[TASK BRIEF]:
In the forum post about ZFS-backed storage and power loss, what do traditional hardware RAID controllers contain to keep important data safe until power comes back?

[EXCERPT PROVIDED]:

┌────────

ESXi 5.5 and ZFS - sync, async NFS + iSCSI powerloss data security

J-san · Dec 6, 2014

Here's a table of safety for powerloss by datastore type for ZFS backed NFS and iSCSI storage, and also guest VM connected/mounted storage.

Why you should care:

Operating Systems filesystems, and databases will perform sensitive writes in "write through" mode in a synchronous manner, which will wait for the write to succeed and be written in stable storage before returning to the calling code. These "write through" mode writes are tagged as such to bypass disk write caches and save the data directly to disk.

If important filesystem data is written and the "write through" (sync) request isn't honored by the disks or raid controller then guest filesystem corruption or fatal filesystem damage is possible (and probable) with a loss of power. Traditional true "hardware" Raid controllers will usually lie to the requesting system, but instead contain a battery backed cache to preserve important data until power is restored. Once power is restored the cache will write out its contents to stable storage disks preserving filesystem integrity.

Datastore connections from ESXi to ZFS storage are used to save and access virtual machine disk files (VMDK files) which contain the filesystems and data for each virtual machine. Virtual Machines disk files (VMDKs) in ESXi are often written to in a datastore that is mounted over NFS or iSCSI network protocols.

When guest writes are to a VMDK stored on a ZFS filesystem that is set to sync=disabled for the ESXi NFS datastore:
- the Virtual machine OS writes some sensitive filesystem data that ESXi sends
- It's received via NFS or iSCSI on Solaris, FreeBSD, ZoL
- Sensitive write data ends up in volatile memory in the asynchronous data queue on the receiving end in ZFS (or in the iSCSI target's volatile write cache).
- Everything is fine, until power is lost and it's not.
- The ZFS filesystem is fine that the VMDK files are stored on.
- But the VMDK file's guest OS filesystem could have missed vital data being written and could now be corrupted.

Disclaimers:

1) I define "Corrupted" as the filesystem becoming corrupted within the VMDK from a guest's perspective.

2) Async writes 'lost' are those that have not been commited to stable storage. (eg writes in the writeback cache pending flush or flushed async lazy writes)

If you have updates or corrections please post below and I'll updated the image.

Guest connected iSCSI with write cache enabled disks (and zfs sync=standard on the iSCSI lu) are more similar to a non-virtualized OS connected to a single physical disk with a non-battery backed cache. All file writes to these disks are written asynchronously, and unless written in a "write-through" mode by the OS or database/program, any in-flight data will be lost if the power is lost.

└────────

[STUDY MATERIAL]:
┌────────

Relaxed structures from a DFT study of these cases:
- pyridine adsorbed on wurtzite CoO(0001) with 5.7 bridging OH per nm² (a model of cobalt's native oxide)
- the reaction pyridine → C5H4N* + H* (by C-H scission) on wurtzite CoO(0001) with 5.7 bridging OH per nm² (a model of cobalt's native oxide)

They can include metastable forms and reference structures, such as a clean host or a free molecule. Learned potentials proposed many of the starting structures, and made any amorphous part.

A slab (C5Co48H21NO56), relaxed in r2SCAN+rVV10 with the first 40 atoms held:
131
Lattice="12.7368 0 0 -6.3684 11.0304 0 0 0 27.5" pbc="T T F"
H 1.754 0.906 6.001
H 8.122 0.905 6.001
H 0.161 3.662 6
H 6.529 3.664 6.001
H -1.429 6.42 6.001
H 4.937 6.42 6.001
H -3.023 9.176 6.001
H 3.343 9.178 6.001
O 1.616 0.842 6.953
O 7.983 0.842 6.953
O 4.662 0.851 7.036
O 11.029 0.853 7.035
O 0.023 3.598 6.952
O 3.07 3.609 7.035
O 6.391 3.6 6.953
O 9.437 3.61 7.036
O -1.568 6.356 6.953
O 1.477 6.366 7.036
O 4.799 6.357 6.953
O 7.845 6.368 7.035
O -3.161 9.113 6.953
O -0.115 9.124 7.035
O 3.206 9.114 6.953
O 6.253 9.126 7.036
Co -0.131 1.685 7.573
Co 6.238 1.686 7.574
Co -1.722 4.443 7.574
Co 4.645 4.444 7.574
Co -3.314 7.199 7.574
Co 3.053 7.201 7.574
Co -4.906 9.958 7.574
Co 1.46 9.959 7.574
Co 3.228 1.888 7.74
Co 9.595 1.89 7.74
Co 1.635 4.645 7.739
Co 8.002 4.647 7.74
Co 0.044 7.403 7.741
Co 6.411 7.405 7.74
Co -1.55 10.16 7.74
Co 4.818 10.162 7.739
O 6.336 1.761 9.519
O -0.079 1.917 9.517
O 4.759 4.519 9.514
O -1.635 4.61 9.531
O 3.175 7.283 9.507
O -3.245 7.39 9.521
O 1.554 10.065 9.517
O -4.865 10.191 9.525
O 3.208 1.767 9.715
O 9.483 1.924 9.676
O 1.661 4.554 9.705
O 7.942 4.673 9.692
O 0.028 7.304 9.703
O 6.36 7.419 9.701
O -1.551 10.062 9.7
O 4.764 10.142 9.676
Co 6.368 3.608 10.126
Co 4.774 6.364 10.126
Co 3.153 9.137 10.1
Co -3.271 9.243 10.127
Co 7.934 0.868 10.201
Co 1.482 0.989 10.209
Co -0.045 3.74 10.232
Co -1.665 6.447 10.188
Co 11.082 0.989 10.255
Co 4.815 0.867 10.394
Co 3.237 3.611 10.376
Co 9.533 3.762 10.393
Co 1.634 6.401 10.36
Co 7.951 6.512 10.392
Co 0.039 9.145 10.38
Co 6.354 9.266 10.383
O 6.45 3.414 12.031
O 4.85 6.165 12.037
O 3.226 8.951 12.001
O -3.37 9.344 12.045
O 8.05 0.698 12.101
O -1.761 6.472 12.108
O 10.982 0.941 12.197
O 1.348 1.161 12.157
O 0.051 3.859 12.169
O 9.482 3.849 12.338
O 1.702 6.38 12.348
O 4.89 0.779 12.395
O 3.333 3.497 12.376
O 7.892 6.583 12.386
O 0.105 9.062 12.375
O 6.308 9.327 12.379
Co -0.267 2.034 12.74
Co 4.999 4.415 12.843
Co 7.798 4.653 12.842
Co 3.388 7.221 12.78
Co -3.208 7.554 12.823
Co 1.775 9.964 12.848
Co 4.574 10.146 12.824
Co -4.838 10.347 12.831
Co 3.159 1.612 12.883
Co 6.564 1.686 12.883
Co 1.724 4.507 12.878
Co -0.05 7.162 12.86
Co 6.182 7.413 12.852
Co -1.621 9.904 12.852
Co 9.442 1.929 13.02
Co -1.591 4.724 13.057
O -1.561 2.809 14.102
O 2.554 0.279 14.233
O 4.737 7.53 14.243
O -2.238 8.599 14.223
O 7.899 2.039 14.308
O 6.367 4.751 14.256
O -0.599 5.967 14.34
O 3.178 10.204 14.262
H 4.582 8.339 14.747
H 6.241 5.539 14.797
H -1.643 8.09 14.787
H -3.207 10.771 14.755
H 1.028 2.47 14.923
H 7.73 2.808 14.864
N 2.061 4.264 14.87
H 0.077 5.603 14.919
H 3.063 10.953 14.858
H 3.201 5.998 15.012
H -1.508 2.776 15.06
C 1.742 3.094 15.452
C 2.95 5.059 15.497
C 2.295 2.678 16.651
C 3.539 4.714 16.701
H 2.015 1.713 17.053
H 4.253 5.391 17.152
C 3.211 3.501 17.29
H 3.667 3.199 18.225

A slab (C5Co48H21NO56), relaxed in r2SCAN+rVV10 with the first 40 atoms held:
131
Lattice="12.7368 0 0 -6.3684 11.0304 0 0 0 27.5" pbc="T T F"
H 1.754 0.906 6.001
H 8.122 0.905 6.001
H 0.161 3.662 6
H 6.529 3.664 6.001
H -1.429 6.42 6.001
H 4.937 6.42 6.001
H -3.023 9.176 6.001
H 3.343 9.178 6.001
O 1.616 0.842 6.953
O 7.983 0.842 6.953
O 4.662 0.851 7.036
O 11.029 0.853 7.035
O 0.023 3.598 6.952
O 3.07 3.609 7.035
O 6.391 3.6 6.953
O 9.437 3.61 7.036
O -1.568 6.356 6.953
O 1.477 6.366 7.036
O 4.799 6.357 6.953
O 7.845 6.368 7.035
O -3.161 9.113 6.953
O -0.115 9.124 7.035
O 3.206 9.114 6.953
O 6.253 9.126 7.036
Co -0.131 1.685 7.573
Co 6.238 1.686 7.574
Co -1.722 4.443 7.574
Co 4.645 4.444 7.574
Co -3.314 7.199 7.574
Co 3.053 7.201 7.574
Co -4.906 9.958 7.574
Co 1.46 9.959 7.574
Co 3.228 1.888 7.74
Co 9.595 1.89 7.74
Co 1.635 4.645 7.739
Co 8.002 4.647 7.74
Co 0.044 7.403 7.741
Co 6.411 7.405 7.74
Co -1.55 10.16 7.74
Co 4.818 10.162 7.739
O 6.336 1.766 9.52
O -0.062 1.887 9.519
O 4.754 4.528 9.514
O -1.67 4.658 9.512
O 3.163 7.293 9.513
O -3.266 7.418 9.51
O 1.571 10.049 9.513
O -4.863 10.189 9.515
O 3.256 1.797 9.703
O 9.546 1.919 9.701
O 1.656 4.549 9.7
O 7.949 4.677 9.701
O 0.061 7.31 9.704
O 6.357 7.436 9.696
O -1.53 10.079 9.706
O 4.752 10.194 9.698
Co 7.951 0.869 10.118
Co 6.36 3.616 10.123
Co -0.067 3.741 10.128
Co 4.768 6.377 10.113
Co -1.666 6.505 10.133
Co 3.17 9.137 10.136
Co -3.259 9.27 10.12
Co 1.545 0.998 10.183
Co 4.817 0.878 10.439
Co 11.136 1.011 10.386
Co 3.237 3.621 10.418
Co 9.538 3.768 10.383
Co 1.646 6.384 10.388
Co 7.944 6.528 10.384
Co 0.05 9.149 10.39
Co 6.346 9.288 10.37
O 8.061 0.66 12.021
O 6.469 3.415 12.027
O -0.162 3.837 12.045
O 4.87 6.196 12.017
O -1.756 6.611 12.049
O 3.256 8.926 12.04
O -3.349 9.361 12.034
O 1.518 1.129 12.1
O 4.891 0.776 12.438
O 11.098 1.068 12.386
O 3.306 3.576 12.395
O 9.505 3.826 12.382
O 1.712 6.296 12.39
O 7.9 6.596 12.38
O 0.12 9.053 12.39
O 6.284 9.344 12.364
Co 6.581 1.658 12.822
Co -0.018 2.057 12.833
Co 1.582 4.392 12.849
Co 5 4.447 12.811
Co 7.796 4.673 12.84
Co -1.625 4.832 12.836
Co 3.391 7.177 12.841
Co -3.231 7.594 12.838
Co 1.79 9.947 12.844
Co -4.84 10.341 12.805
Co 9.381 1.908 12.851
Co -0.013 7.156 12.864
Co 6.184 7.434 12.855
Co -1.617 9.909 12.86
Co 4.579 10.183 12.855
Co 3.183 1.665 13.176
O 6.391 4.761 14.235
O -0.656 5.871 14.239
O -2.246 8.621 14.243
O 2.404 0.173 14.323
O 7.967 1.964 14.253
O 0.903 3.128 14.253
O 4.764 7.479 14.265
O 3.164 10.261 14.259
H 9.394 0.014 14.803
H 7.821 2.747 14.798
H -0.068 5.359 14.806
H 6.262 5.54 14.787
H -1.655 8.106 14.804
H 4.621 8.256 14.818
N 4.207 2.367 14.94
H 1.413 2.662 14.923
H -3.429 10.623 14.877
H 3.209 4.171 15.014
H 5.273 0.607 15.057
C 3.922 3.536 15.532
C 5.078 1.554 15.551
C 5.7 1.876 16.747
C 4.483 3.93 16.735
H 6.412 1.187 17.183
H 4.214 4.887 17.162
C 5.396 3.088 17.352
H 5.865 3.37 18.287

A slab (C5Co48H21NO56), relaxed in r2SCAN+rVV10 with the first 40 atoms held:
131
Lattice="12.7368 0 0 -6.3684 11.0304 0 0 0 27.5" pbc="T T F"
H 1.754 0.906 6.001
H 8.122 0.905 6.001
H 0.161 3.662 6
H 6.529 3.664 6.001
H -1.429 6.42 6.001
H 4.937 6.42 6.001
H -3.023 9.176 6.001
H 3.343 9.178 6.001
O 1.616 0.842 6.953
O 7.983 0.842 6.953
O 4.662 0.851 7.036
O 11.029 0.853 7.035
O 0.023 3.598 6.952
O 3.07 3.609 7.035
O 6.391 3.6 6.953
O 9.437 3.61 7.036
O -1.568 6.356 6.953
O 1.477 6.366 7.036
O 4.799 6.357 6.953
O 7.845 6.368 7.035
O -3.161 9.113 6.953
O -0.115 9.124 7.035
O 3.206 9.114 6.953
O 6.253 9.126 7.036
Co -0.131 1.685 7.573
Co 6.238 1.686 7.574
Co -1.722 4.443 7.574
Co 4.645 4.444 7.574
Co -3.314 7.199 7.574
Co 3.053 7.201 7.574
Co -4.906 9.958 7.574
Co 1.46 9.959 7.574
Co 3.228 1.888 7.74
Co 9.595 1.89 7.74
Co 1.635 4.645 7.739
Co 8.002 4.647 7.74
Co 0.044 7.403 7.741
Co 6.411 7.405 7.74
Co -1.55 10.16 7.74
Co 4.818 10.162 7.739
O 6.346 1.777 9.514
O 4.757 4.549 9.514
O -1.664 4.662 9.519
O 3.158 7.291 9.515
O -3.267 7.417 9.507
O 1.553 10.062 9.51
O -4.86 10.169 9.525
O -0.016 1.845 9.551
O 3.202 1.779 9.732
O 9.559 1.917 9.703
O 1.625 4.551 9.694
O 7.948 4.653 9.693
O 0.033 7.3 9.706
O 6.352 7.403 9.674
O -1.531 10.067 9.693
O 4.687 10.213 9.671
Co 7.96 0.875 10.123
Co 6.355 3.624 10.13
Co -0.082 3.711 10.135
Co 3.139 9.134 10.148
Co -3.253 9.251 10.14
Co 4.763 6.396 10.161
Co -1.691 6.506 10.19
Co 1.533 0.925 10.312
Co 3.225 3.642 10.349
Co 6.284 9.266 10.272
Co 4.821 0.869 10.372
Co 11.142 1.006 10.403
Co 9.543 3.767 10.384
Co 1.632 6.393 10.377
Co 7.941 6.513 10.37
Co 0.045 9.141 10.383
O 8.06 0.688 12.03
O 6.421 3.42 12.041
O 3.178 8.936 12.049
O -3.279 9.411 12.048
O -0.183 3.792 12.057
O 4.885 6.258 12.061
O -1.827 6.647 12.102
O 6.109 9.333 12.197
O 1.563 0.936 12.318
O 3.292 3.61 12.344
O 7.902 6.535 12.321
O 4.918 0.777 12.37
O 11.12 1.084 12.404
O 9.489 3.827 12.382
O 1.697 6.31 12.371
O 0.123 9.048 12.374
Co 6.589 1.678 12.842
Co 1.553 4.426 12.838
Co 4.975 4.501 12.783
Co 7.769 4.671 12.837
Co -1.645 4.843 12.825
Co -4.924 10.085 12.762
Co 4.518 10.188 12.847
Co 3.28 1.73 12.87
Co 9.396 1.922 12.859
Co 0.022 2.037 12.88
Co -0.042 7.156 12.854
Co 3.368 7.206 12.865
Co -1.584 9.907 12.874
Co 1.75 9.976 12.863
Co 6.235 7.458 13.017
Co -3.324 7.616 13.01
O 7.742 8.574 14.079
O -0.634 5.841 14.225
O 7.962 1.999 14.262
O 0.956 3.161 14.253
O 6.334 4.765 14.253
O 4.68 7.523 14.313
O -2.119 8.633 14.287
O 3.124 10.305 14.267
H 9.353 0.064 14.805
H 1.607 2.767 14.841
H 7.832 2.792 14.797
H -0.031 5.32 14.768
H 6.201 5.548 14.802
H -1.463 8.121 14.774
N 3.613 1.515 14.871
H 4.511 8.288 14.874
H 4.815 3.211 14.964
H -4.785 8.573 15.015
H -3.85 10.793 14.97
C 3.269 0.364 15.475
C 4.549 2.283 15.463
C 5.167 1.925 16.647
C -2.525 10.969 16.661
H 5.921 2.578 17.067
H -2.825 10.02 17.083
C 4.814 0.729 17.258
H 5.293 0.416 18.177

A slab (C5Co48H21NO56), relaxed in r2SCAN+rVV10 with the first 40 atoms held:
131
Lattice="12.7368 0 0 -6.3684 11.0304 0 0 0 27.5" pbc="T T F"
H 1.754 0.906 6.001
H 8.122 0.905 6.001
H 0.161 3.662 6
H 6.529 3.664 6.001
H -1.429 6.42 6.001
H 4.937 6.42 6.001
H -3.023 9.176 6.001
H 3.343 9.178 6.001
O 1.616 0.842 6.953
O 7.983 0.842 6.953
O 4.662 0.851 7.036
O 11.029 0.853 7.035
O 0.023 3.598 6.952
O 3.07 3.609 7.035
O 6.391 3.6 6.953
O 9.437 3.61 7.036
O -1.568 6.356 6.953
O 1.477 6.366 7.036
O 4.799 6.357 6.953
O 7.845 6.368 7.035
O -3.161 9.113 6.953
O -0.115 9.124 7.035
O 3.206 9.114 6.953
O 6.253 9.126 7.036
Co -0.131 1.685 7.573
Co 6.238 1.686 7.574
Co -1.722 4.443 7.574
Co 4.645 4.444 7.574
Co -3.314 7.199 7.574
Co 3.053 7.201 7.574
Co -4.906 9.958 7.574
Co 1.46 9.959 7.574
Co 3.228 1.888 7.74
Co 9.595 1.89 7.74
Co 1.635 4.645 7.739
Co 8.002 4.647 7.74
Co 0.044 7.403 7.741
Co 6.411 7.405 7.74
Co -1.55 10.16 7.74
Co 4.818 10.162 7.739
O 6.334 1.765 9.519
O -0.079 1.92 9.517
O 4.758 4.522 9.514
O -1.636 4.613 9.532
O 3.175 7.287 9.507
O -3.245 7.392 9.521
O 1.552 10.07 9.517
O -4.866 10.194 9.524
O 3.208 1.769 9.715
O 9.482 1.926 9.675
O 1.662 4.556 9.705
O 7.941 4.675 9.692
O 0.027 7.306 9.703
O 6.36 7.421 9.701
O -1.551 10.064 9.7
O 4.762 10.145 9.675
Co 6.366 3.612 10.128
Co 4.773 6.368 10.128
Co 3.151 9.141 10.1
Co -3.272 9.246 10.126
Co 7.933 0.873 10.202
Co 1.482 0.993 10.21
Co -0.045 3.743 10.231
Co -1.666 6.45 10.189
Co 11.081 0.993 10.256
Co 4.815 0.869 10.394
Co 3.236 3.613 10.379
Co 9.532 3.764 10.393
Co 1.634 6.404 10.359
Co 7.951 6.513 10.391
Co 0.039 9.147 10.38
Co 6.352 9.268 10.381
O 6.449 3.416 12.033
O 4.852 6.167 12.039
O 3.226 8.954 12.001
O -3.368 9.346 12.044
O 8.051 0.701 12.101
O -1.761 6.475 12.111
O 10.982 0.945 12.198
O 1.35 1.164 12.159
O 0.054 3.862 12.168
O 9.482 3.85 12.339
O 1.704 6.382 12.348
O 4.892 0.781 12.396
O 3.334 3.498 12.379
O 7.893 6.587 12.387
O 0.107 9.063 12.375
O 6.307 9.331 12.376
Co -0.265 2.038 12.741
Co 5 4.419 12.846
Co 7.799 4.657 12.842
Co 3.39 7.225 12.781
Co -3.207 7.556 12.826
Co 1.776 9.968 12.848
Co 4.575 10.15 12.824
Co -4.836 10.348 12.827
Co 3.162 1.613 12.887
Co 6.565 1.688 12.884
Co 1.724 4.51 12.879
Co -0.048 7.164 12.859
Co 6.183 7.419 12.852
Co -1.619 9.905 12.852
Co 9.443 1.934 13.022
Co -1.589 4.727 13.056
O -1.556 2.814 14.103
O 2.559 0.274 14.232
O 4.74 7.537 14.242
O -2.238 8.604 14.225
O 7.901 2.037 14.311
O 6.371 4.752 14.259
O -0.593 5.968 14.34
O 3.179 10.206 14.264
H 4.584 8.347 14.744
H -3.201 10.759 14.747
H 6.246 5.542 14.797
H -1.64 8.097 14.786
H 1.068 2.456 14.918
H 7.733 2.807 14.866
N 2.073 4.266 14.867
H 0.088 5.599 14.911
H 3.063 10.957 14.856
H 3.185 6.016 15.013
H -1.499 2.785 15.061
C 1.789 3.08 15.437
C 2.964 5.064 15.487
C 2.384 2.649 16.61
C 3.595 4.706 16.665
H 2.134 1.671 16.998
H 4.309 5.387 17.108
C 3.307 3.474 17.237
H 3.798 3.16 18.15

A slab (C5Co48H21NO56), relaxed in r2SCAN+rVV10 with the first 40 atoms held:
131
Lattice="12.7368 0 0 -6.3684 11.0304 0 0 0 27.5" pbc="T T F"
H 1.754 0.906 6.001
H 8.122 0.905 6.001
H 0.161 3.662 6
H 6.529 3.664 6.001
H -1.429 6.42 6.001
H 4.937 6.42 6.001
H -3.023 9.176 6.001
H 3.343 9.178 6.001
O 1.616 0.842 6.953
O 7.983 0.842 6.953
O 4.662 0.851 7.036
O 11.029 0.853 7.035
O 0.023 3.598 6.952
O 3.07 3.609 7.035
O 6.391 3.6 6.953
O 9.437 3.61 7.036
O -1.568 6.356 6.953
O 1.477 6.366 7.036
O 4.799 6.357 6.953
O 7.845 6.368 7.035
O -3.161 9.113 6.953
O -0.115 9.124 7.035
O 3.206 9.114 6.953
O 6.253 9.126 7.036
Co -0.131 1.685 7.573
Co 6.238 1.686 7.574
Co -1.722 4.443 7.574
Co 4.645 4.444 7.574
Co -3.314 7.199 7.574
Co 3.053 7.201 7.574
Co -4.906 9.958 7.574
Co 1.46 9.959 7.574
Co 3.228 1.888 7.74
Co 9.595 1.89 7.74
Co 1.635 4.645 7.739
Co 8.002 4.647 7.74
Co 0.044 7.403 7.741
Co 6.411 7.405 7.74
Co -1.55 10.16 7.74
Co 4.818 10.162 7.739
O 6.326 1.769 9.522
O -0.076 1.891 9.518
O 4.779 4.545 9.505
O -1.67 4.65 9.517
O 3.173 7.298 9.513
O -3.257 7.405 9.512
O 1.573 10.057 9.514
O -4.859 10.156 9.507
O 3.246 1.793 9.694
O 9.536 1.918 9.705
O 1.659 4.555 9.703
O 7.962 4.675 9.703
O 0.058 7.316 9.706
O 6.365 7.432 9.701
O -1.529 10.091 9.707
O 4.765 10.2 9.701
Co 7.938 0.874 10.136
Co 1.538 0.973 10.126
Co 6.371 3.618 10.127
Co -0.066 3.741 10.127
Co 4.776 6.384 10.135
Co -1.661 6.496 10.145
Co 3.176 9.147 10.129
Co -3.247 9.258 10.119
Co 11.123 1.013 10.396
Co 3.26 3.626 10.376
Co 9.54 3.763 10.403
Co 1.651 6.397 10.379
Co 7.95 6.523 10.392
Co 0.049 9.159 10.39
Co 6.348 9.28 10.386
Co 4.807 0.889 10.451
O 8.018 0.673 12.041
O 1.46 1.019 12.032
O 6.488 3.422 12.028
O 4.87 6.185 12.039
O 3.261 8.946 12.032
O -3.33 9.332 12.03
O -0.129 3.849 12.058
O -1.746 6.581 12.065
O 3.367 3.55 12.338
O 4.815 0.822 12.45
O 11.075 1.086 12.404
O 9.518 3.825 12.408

└────────

[OUTPUT OF THE EXERCISE]:
A battery backed cache.